There was a painful pause, during which Jesse Jackson laid the most baleful look on me I had had in a long time! Finally, Mrs. King broke the awkward silence: "I’m glad you brought that up. Six months ago I raised the same question with the manager of the Peachtree Plaza and didn’t get a very satisfactory answer. I thought of going to the Westin management in Seattle, but I got tied down with other things I couldn’t put off. I really wanted them to list the Center there.”
When I got back to Philly, I wrote an irate letter to the president of the Westin chain with copies to their Peachtree man. First I told him how hard I had to work to get a TV which played PBS, and then how disappointed I was at how completely the Sun Dial ignored the black side of Atlanta. In due course I got a very fulsome letter in which the Westin head said he and his chain were great supporters of Public TV and that the next time I used a Westin hotel you can bet there’d be PBS access, and that he would contact their Peachtree man and see if they couldn’t make the Sun Dial shine on all aspects of Atlanta, white, black and whatever.

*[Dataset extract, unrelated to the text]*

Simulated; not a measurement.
{"formula": "ZnCO3", "space_group": "R-3c", "property": "doping limits", "method": {"name": "r²SCAN supercells of the charged native defects, at one k-point, corrected for their size, and set against HSE06's band edges", "program": "VASP 6.6.1, with our DFT code for the band edges and the permittivity, and pydefect 0.10.1 for the correction", "known_error": "Where two crystals' limits differed by 0.75 eV or more, the one with the lower value had reached the higher measured carrier density in 26 of 26 p-type pairs, mostly against three oxides, and 36 of 47 n-type ones, and in wide gaps the limits can be too hopeful by 0.7 eV or more."}, "notes": ["The limits are from vacancies of Zn, C and O; the vacancy of a whole CO₃ ion; interstitial Zn, C and O; the antisites O on Zn, O on C, Zn on O and C on O. Net charges are in brackets, with any spin. With its electrons paired, each is taken at its usual charges, or, if it has none, at growing charges of both signs, up to one that is too great for it, and beyond 4 only as far as its ions' full charges lead. Unpaired electrons are tried where one of those states has a level for them. A listed state needn't be the defect's stable one anywhere in the gap, and at a high charge may include carriers that the host traps beside it. No molecular ion was calculated as an interstitial. The supercell has 110 atoms, and its images lie 10.3 Å apart. There, at one mean-value k-point, away from Γ, VASP relaxed 71 defect structures with PBEsol, and then, with r²SCAN, each defect's best at each charge that it held. A relaxation stops, often at its first step in the second functional, once it is predicted to gain under 4 meV more in the first or 8 meV in the second, and that gain is counted. One that runs out of steps may have up to 50 meV left. The size correction (after Kumagai and Oba) uses a static permittivity of 8.9 to 10.1 by axis.", "A limit is the Fermi level at which the first of these native defects costs nothing, and says nothing of whether a dopant dissolves or is shallow.", "The remaining notes are on the crystal's structure and ground state.", "The gap in r²SCAN is typically 20 to 30% too narrow, by our tests."], "caution": "Some of these results are doubtful; see the notes after them.", "structure": {"cell": {"a": 4.65, "c": 14.959}, "sites": [["Zn", "6b", 0, 0, 0], ["C", "6a", 0, 0, 0.25], ["O", "18e", 0.2763, 0, 0.25]], "relaxed_in": "r²SCAN", "starting_structure": "a measured one from the Crystallography Open Database"}, "values": {"host_band_gap_eV": 5.83, "p_type_limit_above_valence_band_eV": 0.72, "n_type_limit_below_conduction_band_eV": 1.74, "growth_for_these_limits": "the best for each doping", "are_only_lower_bounds": true}, "ground_state": {"method": "r²SCAN", "program": "our DFT code", "energy_above_hull_meV_per_atom": 0, "magnetic_order": "none"}, "notes_on_the_results": {"notes": ["Aligned by the mean electrostatic potential, HSE06's valence-band top lies 0.97 eV below r²SCAN's, and its conduction-band bottom 0.48 eV above r²SCAN's, whose gap is 4.37 eV with the supercell's settings. The chemical potentials are bounded by the crystal's competing phases, calculated in our DFT code with r²SCAN at 0 K, and by O₂ at 1000 K and 1 bar, with free energies from CODATA and the NIST-JANAF tables. Any lower form of its own formula is ignored.", "p-type limit: 0.72 eV, counted from the valence-band top into the gap. With the Fermi level there, the CO₃ vacancy (2+) costs nothing. This is in the growth that favours p-type doping most, with chemical potentials, counted from the elements at 0 K, of −2.68 eV for Zn, −1.89 eV for C and −1.10 eV for O, in equilibrium with O₂ gas at 1000 K and 1 bar and solid CO₂ from the Materials Project.", "In that growth, with the Fermi level at the valence-band top, the formation energies, in the order in which the donors would pin it, are −1.44 eV for the CO₃ vacancy (2+), −0.92 eV for the O vacancy (2+), −0.08 eV for interstitial Zn (2+), 0.97 eV for interstitial C (4+), 1.25 eV for Zn on O (4+), 1.61 eV for C on O (4+), 1.97 eV for Zn on O (3+, spin 1/2), 2.09 eV for interstitial C (3+, spin 1/2), 2.70 eV for C on O (3+, spin 1/2), 2.27 eV for Zn on O (2+), 1.34 eV for the O vacancy (+, spin 1/2), 3.24 eV for C on O (2+), 4.74 eV for O on C (2+, spin 1), 2.84 eV for the CO₃ vacancy (+, spin 1/2), 3.14 eV for interstitial Zn (+, spin 1/2), 5.16 eV for C on O (+, spin 1/2), 5.24 eV for O on C (+, spin 1/2), 5.61 eV for Zn on O (+, spin 1/2) and 6.42 eV for O on Zn (+, spin 3/2). For a lower form of C on O (4+) there is only a rough estimate from PBEsol, by which it would pin the Fermi level later. Around the CO₃ vacancy (2+), its 6 nearest Zn (at first 2.96 Å away) move about 0.2 Å outwards, counted from where the ion's middle was.", "n-type limit: 1.74 eV, counted from the conduction-band bottom into the gap. With the Fermi level there, the Zn vacancy (2−) costs nothing. This is in the growth that favours n-type doping most, with chemical potentials, counted from the elements at 0 K, of −0.97 eV for Zn, 0.00 eV for C and −2.30 eV for O, in equilibrium with elemental C and solid ZnO from the Materials Project.", "In that growth, with the Fermi level at the conduction-band bottom, the formation energies, in the order in which the acceptors would pin it, are −3.49 eV for the Zn vacancy (2−), −2.14 eV for the C vacancy (4−), −0.84 eV for interstitial O (2−), −0.20 eV for the C vacancy (3−, spin 1/2), 0.51 eV for C on O (2−), 1.03 eV for O on C (4−), 2.79 eV for O on C (3−, spin 1/2), 2.18 eV for O on Zn (2−), 5.97 eV for Zn on O (4−), 1.60 eV for C on O (−, spin 1/2), 5.27 eV for Zn on O (3−, spin 1/2), 1.81 eV for the Zn vacancy (−, spin 1/2), 2.14 eV for interstitial O (−, spin 1/2), 4.51 eV for O on C (2−), 4.81 eV for Zn on O (2−), 4.81 eV for O on Zn (−, spin 1/2), 5.70 eV for Zn on O (−, spin 1/2) and 6.63 eV for O on C (−, spin 1/2). Where a defect costs more at a greater charge, by these energies it never takes that charge with the Fermi level in the gap. Around the Zn vacancy (2−), its 6 nearest O (at first 2.11 Å away) move about 0.15 Å outwards.", "HSE06 often falls short in a gap this wide. DD-RSH-CAM, a hybrid whose exact exchange follows the crystal's screening in r²SCAN, puts the band edges 8.2 eV apart, by our DFT code and without spin–orbit coupling. In oxides that is often 0.5 eV or more too wide. With its edges in place of HSE06's, the same defects would give a p-type limit of 2.33 eV and an n-type limit of 2.51 eV. That can't be trusted across so large a difference, but the limits from HSE06 are probably too hopeful.", "O on Zn (2+), O on C (4+), O on C (3+), C on O (6+) and C on O (5+) are left out, since each doesn't hold that charge here, and takes electrons from the valence band or from distant atoms. O on Zn (4−), O on Zn (3−), O on C (6−), O on C (5−), C on O (4−) and C on O (3−) are left out, since each doesn't hold that charge here, and gives electrons to the conduction band or to distant atoms. Whether a defect holds a charge was tested only in PBEsol or r²SCAN, so a state that is left out might be held with the Fermi level between r²SCAN's band edge and HSE06's. The p-type limit lies beyond r²SCAN's own band edge, so such a state could pin the Fermi level sooner. One of the runs for O on Zn (4−) gave no usable energy, so a cheaper form may have been missed. A hole or an electron in a wide orbital that is made of a band's own states is taken to move with that band's edge from r²SCAN to HSE06. The formation energies above include that change, which is 0.97 eV for O on Zn (+, spin 3/2) and 0.97 eV for the Zn vacancy (−, spin 1/2).", "The remaining notes are on the crystal's structure and ground state.", "Learned potentials relaxed some other structures of this formula and put them higher, and DFT didn't calculate them, so one may still be lower."]}, "run_times": {"this_property": ["Our DFT code, r²SCAN single point (10 atoms, 100 k-points): 6 s on 4 vCPUs (AMD EPYC).", "Our DFT code, HSE06 single point with band energies (10 atoms, 4×4×4 k-mesh, bands at 2 k-points): 12 s on 16 vCPUs (AMD EPYC).", "Our DFT code, r²SCAN single point with band energies (10 atoms, 200 k-points, bands at 4 k-points): 6 s on 4 vCPUs (AMD EPYC).", "Our DFT code, r²SCAN DFPT Γ-point phonons, permittivity and Born charges with their ground state (10 atoms, 100 k-points, further k-points of its own for the field's response): 12 s on 16 vCPUs (AMD EPYC).", "pydefect, finite-size charge corrections, 109 runs: 2 to 4 s each on 4 vCPUs, summing to 4.0 min.", "Our DFT code, r²SCAN DFPT permittivity and Born charges with their ground state (10 atoms, 100 k-points, further k-points of its own for the field's response): 10 s on 4 vCPUs (AMD EPYC).", "Our DFT code, RPA@r²SCAN dielectric matrix at one q-point with its ground state (10 atoms, 9 k-points, 838 empty bands, 150 eV screening cutoff): 10 s on 4 vCPUs (AMD EPYC).", "Our DFT code, DD-RSH-CAM single point (10 atoms, 4×4×4 k-mesh): 12 s on 16 vCPUs (AMD EPYC).", "Our DFT code, DD-RSH-CAM's screened stand-in single point with band energies (10 atoms, 4×4×4 k-mesh, bands at 2 k-points): 19 s on 16 vCPUs (AMD EPYC).", "Its runs, timed or not, include those on the perfect crystal, and any on an element, but not those behind its hull of competing phases."]}}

I popped into the hotel the next February to take a pitstop at the Sun Dial on my way to Montgomery for the dedication of the new Maya Lin monument to Dr. King. Hmm. Still no black Atlanta University. And no King Center. Hmmmm. Aha. Here’s one mark—Ebenezer Baptist Church, the congregation that three generations of Kings headed. You can see how the PR thinker thought: no Cracker Aristocrat is going to have his drinking upset by a Baptist Church with a strange name. Well, Mrs. King, you can’t win them all! On the positive side, there was the most intellectually and aesthetically attractive Black History exhibition in the hotel’s lobby that I have yet seen. Little steps. In the right direction.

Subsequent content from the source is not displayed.